Verify the installation.

./bin/spark-shell \
--master yarn-client \
--driver-memory 1G \
--executor-memory 2G \
--executor-cores 2

NOTE:

property “carbon.storelocation” is deprecated in carbondata 2.0 version. Only the users who used this property in previous versions can still use it in carbon 2.0 version.
Make sure you have permissions for CarbonData JARs and files through which driver and executor will start.
If use Spark + Hive 1.1.X, it needs to add carbondata assembly jar and carbondata-hive jar into parameter ‘spark.sql.hive.metastore.jars’ in spark-default.conf file.

Query Execution Using CarbonData Thrift Server

Starting CarbonData Thrift Server.

a. cd $SPARK_HOME

b. Run the following command to start the CarbonData thrift server.

./bin/spark-submit \
--class org.apache.carbondata.spark.thriftserver.CarbonThriftServer \
$SPARK_HOME/carbonlib/$CARBON_ASSEMBLY_JAR

Parameter	Description	Example
CARBON_ASSEMBLY_JAR	CarbonData assembly jar name present in the `$SPARK_HOME/carbonlib/` folder.	apache-carbondata-xx.jar

c. Run the following command to work with S3 storage.

./bin/spark-submit \
--class org.apache.carbondata.spark.thriftserver.CarbonThriftServer \
$SPARK_HOME/carbonlib/$CARBON_ASSEMBLY_JAR <access_key> <secret_key> <endpoint>

Parameter	Description	Example
CARBON_ASSEMBLY_JAR	CarbonData assembly jar name present in the `$SPARK_HOME/carbonlib/` folder.	apache-carbondata-xx.jar
access_key	Access key for S3 storage
secret_key	Secret key for S3 storage
endpoint	Endpoint for connecting to S3 storage

NOTE: From Spark 1.6, by default the Thrift server runs in multi-session mode. Which means each JDBC/ODBC connection owns a copy of their own SQL configuration and temporary function registry. Cached tables are still shared though. If you prefer to run the Thrift server in single-session mode and share all SQL configuration and temporary function registry, please set option spark.sql.hive.thriftServer.singleSession to true. You may either add this option to spark-defaults.conf, or pass it to spark-submit.sh via --conf:

./bin/spark-submit \
--conf spark.sql.hive.thriftServer.singleSession=true \
--class org.apache.carbondata.spark.thriftserver.CarbonThriftServer \
$SPARK_HOME/carbonlib/$CARBON_ASSEMBLY_JAR

But in single-session mode, if one user changes the database from one connection, the database of the other connections will be changed too.

Examples

Start with default memory and executors.

./bin/spark-submit \
--class org.apache.carbondata.spark.thriftserver.CarbonThriftServer \
$SPARK_HOME/carbonlib/apache-carbondata-xxx.jar

Start with Fixed executors and resources.

./bin/spark-submit \
--class org.apache.carbondata.spark.thriftserver.CarbonThriftServer \
--num-executors 3 \
--driver-memory 20G \
--executor-memory 250G \
--executor-cores 32 \
$SPARK_HOME/carbonlib/apache-carbondata-xxx.jar

Connecting to CarbonData Thrift Server Using Beeline.

cd $SPARK_HOME
./sbin/start-thriftserver.sh
./bin/beeline -u jdbc:hive2://<thriftserver_host>:port

Example
./bin/beeline -u jdbc:hive2://10.10.10.10:10000

Installing and Configuring CarbonData on Presto

NOTE: CarbonData tables cannot be created nor loaded from Presto. User needs to create CarbonData Table and load data into it either with Spark or SDK or C++ SDK. Once the table is created, it can be queried from Presto.

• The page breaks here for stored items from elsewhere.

Relaxed structures: ZnS

The amount of Hg in ZnS was varied, by putting it in place of one Zn atom (site 1 of 3) in cells of 48 and 12 atoms. In each cell the atoms and the lattice relaxed.

Hg substituting for Zn (site 1 of 3) in ZnS (P63mc), 4.17% Hg, relaxed in HSE06:
{"group": "P3m1", "cell": {"a": 7.7, "c": 18.876}, "sites": [["Hg", "1a", 0, 0, 0.998], ["S", "1a", 0, 0, 0.3749], ["S", "1a", 0, 0, 0.8648], ["S", "1b", "1/3", "2/3", 0.2122], ["S", "1b", "1/3", "2/3", 0.5401], ["S", "1c", "2/3", "1/3", 0.0414], ["S", "1c", "2/3", "1/3", 0.7082], ["S", "3d", 0.0004, 0.5002, 0.8747], ["S", "3d", 0.1677, 0.3353, 0.7063], ["S", "3d", 0.1755, 0.351, 0.0456], ["S", "3d", 0.3332, 0.1666, 0.5416], ["S", "3d", 0.3339, 0.167, 0.2089], ["S", "3d", 0.5006, 0.0012, 0.3754], ["Zn", "1a", 0, 0, 0.4998], ["Zn", "1b", "1/3", "2/3", 0.3361], ["Zn", "1b", "1/3", "2/3", 0.6641], ["Zn", "1c", "2/3", "1/3", 0.1667], ["Zn", "1c", "2/3", "1/3", 0.8331], ["Zn", "3d", 0.1679, 0.3358, 0.1695], ["Zn", "3d", 0.1689, 0.3379, 0.8307], ["Zn", "3d", 0.3336, 0.1668, 0.3336], ["Zn", "3d", 0.3337, 0.1668, 0.6663], ["Zn", "3d", 0.5001, 0.0002, 0.9998], ["Zn", "3d", 0.5006, 0.0011, 0.5]]}

Hg substituting for Zn (site 1 of 3) in ZnS (P63mc), 4.17% Hg, relaxed in PBEsol:
{"group": "P3m1", "cell": {"a": 7.602, "c": 18.649}, "sites": [["Hg", "1a", 0, 0, 0.9974], ["S", "1a", 0, 0, 0.3749], ["S", "1a", 0, 0, 0.8638], ["S", "1b", "1/3", "2/3", 0.2126], ["S", "1b", "1/3", "2/3", 0.5399], ["S", "1c", "2/3", "1/3", 0.0415], ["S", "1c", "2/3", "1/3", 0.7083], ["S", "3d", 0.0003, 0.5001, 0.8747], ["S", "3d", 0.1678, 0.3356, 0.7062], ["S", "3d", 0.1761, 0.3522, 0.0459], ["S", "3d", 0.3332, 0.1666, 0.5417], ["S", "3d", 0.334, 0.167, 0.209], ["S", "3d", 0.5007, 0.0014, 0.3755], ["Zn", "1a", 0, 0, 0.4998], ["Zn", "1b", "1/3", "2/3", 0.3363], ["Zn", "1b", "1/3", "2/3", 0.6637], ["Zn", "1c", "2/3", "1/3", 0.1666], ["Zn", "1c", "2/3", "1/3", 0.8329], ["Zn", "3d", 0.168, 0.3359, 0.1697], ["Zn", "3d", 0.1693, 0.3386, 0.8305], ["Zn", "3d", 0.3336, 0.1668, 0.3335], ["Zn", "3d", 0.3337, 0.1668, 0.6663], ["Zn", "3d", 0.5003, 0.0005, 0.9998], ["Zn", "3d", 0.5007, 0.0014, 0.5]]}

Hg substituting for Zn (site 1 of 3) in ZnS (P63mc), 4.17% Hg, relaxed in r2SCAN:
{"group": "P3m1", "cell": {"a": 7.649, "c": 18.768}, "sites": [["Hg", "1a", 0, 0, 0.997], ["S", "1a", 0, 0, 0.375], ["S", "1a", 0, 0, 0.8634], ["S", "1b", "1/3", "2/3", 0.2126], ["S", "1b", "1/3", "2/3", 0.5399], ["S", "1c", "2/3", "1/3", 0.0415], ["S", "1c", "2/3", "1/3", 0.7083], ["S", "3d", 0.0004, 0.5002, 0.8748], ["S", "3d", 0.1679, 0.3357, 0.7061], ["S", "3d", 0.1761, 0.3523, 0.046], ["S", "3d", 0.3332, 0.1666, 0.5417], ["S", "3d", 0.334, 0.167, 0.209], ["S", "3d", 0.5007, 0.0013, 0.3755], ["Zn", "1a", 0, 0, 0.4999], ["Zn", "1b", "1/3", "2/3", 0.3363], ["Zn", "1b", "1/3", "2/3", 0.6637], ["Zn", "1c", "2/3", "1/3", 0.1666], ["Zn", "1c", "2/3", "1/3", 0.833], ["Zn", "3d", 0.168, 0.3359, 0.1698], ["Zn", "3d", 0.1694, 0.3388, 0.8304], ["Zn", "3d", 0.3336, 0.1668, 0.3336], ["Zn", "3d", 0.3337, 0.1669, 0.6663], ["Zn", "3d", 0.5001, 0.0002, 0], ["Zn", "3d", 0.5007, 0.0013, 0.5]]}

Hg substituting for Zn (site 1 of 3) in ZnS (P63mc), 16.7% Hg, relaxed in HSE06:
12
Lattice="1.9423 -3.3641 0 -3.8846 0 0 0 0 -19.176" pbc="T T T"
Hg 0 0 -19.088
S 0 0 -16.569
Zn -1.942 -1.121 -15.813
S -1.942 -1.121 -13.465
Zn 0 -2.243 -12.701
S 0 -2.243 -10.356
Zn 0 0 -9.587
S 0 0 -7.239
Zn 0 -2.243 -6.476
S 0 -2.243 -4.13
Zn -1.942 -1.121 -3.373
S -1.942 -1.121 -1.036

Hg substituting for Zn (site 1 of 3) in ZnS (P63mc), 16.7% Hg, relaxed in PBEsol:
12
Lattice="1.9166 -3.3197 0 -3.8332 0 0 0 0 -18.9829" pbc="T T T"
Hg 0 0 -18.877
S 0 0 -16.386
Zn -1.917 -1.107 -15.639
S -1.917 -1.107 -13.321
Zn 0 -2.213 -12.568
S 0 -2.213 -10.251
Zn 0 0 -9.493
S 0 0 -7.172
Zn 0 -2.213 -6.417
S 0 -2.213 -4.101
Zn -1.917 -1.107 -3.353
S -1.917 -1.107 -1.05

Hg substituting for Zn (site 1 of 3) in ZnS (P63mc), 16.7% Hg, relaxed in r2SCAN:
12
Lattice="1.9283 -3.3399 0 -3.8566 0 0 0 0 -19.1244" pbc="T T T"
Hg 0 0 -19.015
S 0 0 -16.501
Zn -1.928 -1.113 -15.749
S -1.928 -1.113 -13.418
Zn 0 -2.227 -12.657
S 0 -2.227 -10.329
Zn 0 0 -9.562
S 0 0 -7.229
Zn 0 -2.227 -6.467
S 0 -2.227 -4.138
Zn -1.928 -1.113 -3.383
S -1.928 -1.113 -1.066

Please refer the presto guide linked below.

prestodb guide - prestodb

prestosql guide - prestosql

Once installed the presto with carbonData as per the above guide, you can use the Presto CLI on the coordinator to query data sources in the catalog using the Presto workers.

List the schemas(databases) available

show schemas;

Selected the schema where CarbonData table resides

use carbonschema;

List the available tables

show tables;

Query from the available tables

select * from carbon_table;

Note: Create Tables and data loads should be done before executing queries as we can not create carbon table from this interface.